Particle-hole Asymmetry of Fractional Quantum Hall States in the Second Landau Level of a Two-dimensional Hole System

TL;DR

This study reports the first observation of a fractional quantum Hall state at filling factor 8/3 in a two-dimensional hole system, revealing particle-hole asymmetry likely caused by Landau level mixing.

Contribution

It provides the first unambiguous detection of the 8/3 fractional quantum Hall state in a hole system and highlights the asymmetry with the 7/3 state due to Landau level mixing.

Findings

Observation of the 8/3 state with a 40 mK energy gap.

The 7/3 state does not develop down to 6.9 mK, contrary to electron systems.

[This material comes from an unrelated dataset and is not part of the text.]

Machine-learning estimates, not calculations

Within ML-estimated r²SCAN+rVV10, Sb2Te(0001) covered by Y2C(0001) is found to have an interfacial work of separation of 1.99 J m-2. Pnma Fe3C(010) on Fm-3m Pb(111) was studied in ML-estimated r²SCAN+rVV10, where its interfacial work of separation equals 2.14 J m-2. Within ML-estimated r²SCAN+rVV10, LaRu2(100) covered by Ru5Si3(110) is found to have an interfacial work of separation of 3.88 J m-2. Within ML-estimated r²SCAN+rVV10, Ni(001) bonded to PtCoO2(11−20) (remark: this method has passed no lab check, and failed one on pairs that react) is found to have an interfacial work of separation of 3.15 J m-2.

Evidence suggests Landau level mixing causes particle-hole asymmetry.

Abstract

We report the first unambiguous observation of a fractional quantum Hall state in the Landau level of a two-dimensional hole sample at the filling factor $\nu=8/3$. We identified this state by a quantized Hall resistance and an activated temperature dependence of the longitudinal resistance and found an energy gap of 40 mK. To our surprise the particle-hole conjugate state at filling factor $\nu=7/3$ in our sample does not develop down to 6.9 mK. This observation is contrary to that in electron samples in which the 7/3 state is typically more stable than the 8/3 state. We present evidence that the asymmetry between the 7/3 and 8/3 states in our hole sample is due to Landau level mixing.